Work to be completed:
Using the page on restore and migration, answer these short questions.
(a) Which command is named for restoring the Ziti database from a local snapshot, without Velero?
(b) What does the restore script verify first?
(c) What does Velero do by default if a resource already exists?

Text segment:
--

Skip to main content

Restore and migration

This page covers restoring from Velero backups and migrating to a new cluster. For restoring the Ziti database from a local snapshot (without Velero), use nf-restore-snapshot — see Backup overview.

Restoring from a Velero backup

The included restore script walks you through selecting and restoring from a Velero backup:

./velero/velero_restore.sh

The script will:

  1. Verify AWS credentials are available.
  2. Install the Velero plugin if not already present.
  3. Display available backups and prompt you to select one.
  4. Restore the selected backup.
Restoring the Ziti controller PVC

In order for Velero to restore the Ziti controller PVC from the backup, it first needs to delete the existing PVC. The restore script will prompt for this option. If n is selected, the restore will skip restoring the PVC but restore all other resources. By default, Velero will skip restoring a resource if it already exists. See the Velero restore reference documentation for more information.

Restores can also be run manually if you need to use specific Velero flags:

velero restore create --from-backup <backup-name>

Migrating to a new cluster

Migration uses the same backup and restore workflow to move a NetFoundry Self-Hosted installation from one cluster to another.

--

Provided records:
## RuPSe (P2$_1$/c), holes in the valence band
r2SCAN + SOC results
remark: The undoped crystal's own electrons and holes change the coefficient by 10 μV/K or more up to 10¹⁹ per cm³ at 600 K and up to 10²⁰ at 900 K, and the second set's often at heavier doping and lower temperature too. Those values hang on the gap, and on giving electrons and holes the same relaxation time. r2SCAN usually makes a gap too narrow. HSE06 gives these bands a gap of 0.81 eV
Seebeck coefficient at 300 K (doping 1e+18 per cm³): 469 μV/K
Seebeck coefficient at 300 K (doping 1e+19 per cm³): 277 μV/K
Seebeck coefficient at 300 K (doping 1e+20 per cm³): 111 μV/K
Seebeck coefficient at 300 K (doping 1e+21 per cm³): 37 μV/K

## Ba3Hf2O5S2 (I4/mmm), electrons
HSE06 + SOC results
Seebeck coefficient at 300 K (doping 1e+18 per cm³): -542 μV/K
Seebeck coefficient at 300 K (doping 1e+19 per cm³): -344 μV/K
Seebeck coefficient at 300 K (doping 1e+20 per cm³): -157 μV/K
Seebeck coefficient at 300 K (doping 1e+21 per cm³): -42 μV/K

## sodium platinum oxide (NaPt$_3$O$_4$) (Pm$\bar{3}$n), conduction electrons
r2SCAN + SOC results
remark: The undoped crystal's own electrons and holes change the coefficient by 10 μV/K or more up to 10²¹ per cm³ at 300 K, up to 10²¹ at 600 K and up to 10²¹ at 900 K, and the second set's often at heavier doping and lower temperature too. Those values, of which some even have their sign reversed, hang on the overlap, and on giving electrons and holes the same relaxation time. r2SCAN can close a real gap
Seebeck coefficient at 300 K (doping 1e+18 per cm³): 4 μV/K
Seebeck coefficient at 300 K (doping 1e+19 per cm³): 4 μV/K
Seebeck coefficient at 300 K (doping 1e+20 per cm³): 5 μV/K
Seebeck coefficient at 300 K (doping 1e+21 per cm³): 7 μV/K

## CuAl$_3$P$_2$Se$_2$ (P$\bar{4}$m2), holes in the valence band
HSE06 + SOC results
Seebeck coefficient at 300 K (doping 1e+18 per cm³): 591 μV/K
Seebeck coefficient at 300 K (doping 1e+19 per cm³): 396 μV/K
Seebeck coefficient at 300 K (doping 1e+20 per cm³): 220 μV/K
Seebeck coefficient at 300 K (doping 1e+21 per cm³): 97 μV/K

## HgZnTe2 (P-4m2), holes
r2SCAN + SOC results
remark: The undoped crystal's own electrons and holes change the coefficient by 10 μV/K or more up to 10¹⁸ per cm³ at 600 K and up to 10¹⁹ at 900 K, and the second set's often at heavier doping and lower temperature too. Those values, of which some even have their sign reversed, hang on the gap, and on giving electrons and holes the same relaxation time. r2SCAN usually makes a gap too narrow. HSE06 gives these bands a gap of 0.67 eV
Seebeck coefficient at 300 K (doping 1e+18 per cm³): 340 μV/K
Seebeck coefficient at 300 K (doping 1e+19 per cm³): 192 μV/K
Seebeck coefficient at 300 K (doping 1e+20 per cm³): 96 μV/K
Seebeck coefficient at 300 K (doping 1e+21 per cm³): 26 μV/K

## Hg$_2$GeSiP$_4$ (I$\bar{4}$), holes in the valence band
r2SCAN + SOC results
remark: The undoped crystal's own electrons and holes change the coefficient by 10 μV/K or more up to 10¹⁸ per cm³ at 900 K, and the second set's often at heavier doping and lower temperature too. Those values hang on the gap, and on giving electrons and holes the same relaxation time. r2SCAN usually makes a gap too narrow. HSE06 gives these bands a gap of 1.43 eV
Seebeck coefficient at 300 K (doping 1e+18 per cm³): 396 μV/K
Seebeck coefficient at 300 K (doping 1e+19 per cm³): 226 μV/K
Seebeck coefficient at 300 K (doping 1e+20 per cm³): 125 μV/K
Seebeck coefficient at 300 K (doping 1e+21 per cm³): 55 μV/K

## TlH5P2O8 (C2/c), electrons
r2SCAN + SOC results
Seebeck coefficient at 300 K (doping 1e+18 per cm³): -628 μV/K
Seebeck coefficient at 300 K (doping 1e+19 per cm³): -431 μV/K
Seebeck coefficient at 300 K (doping 1e+20 per cm³): -245 μV/K
Seebeck coefficient at 300 K (doping 1e+21 per cm³): -94 μV/K

## ZnPSeS$_2$ (C2/m), holes in the valence band
r2SCAN + SOC results
Seebeck coefficient at 300 K (doping 1e+18 per cm³): 572 μV/K
Seebeck coefficient at 300 K (doping 1e+19 per cm³): 375 μV/K
Seebeck coefficient at 300 K (doping 1e+20 per cm³): 190 μV/K
Seebeck coefficient at 300 K (doping 1e+21 per cm³): 45 μV/K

--

Answer to this problem:
(a) nf-restore-snapshot
(b) That AWS credentials are available.
(c) It skips restoring that resource.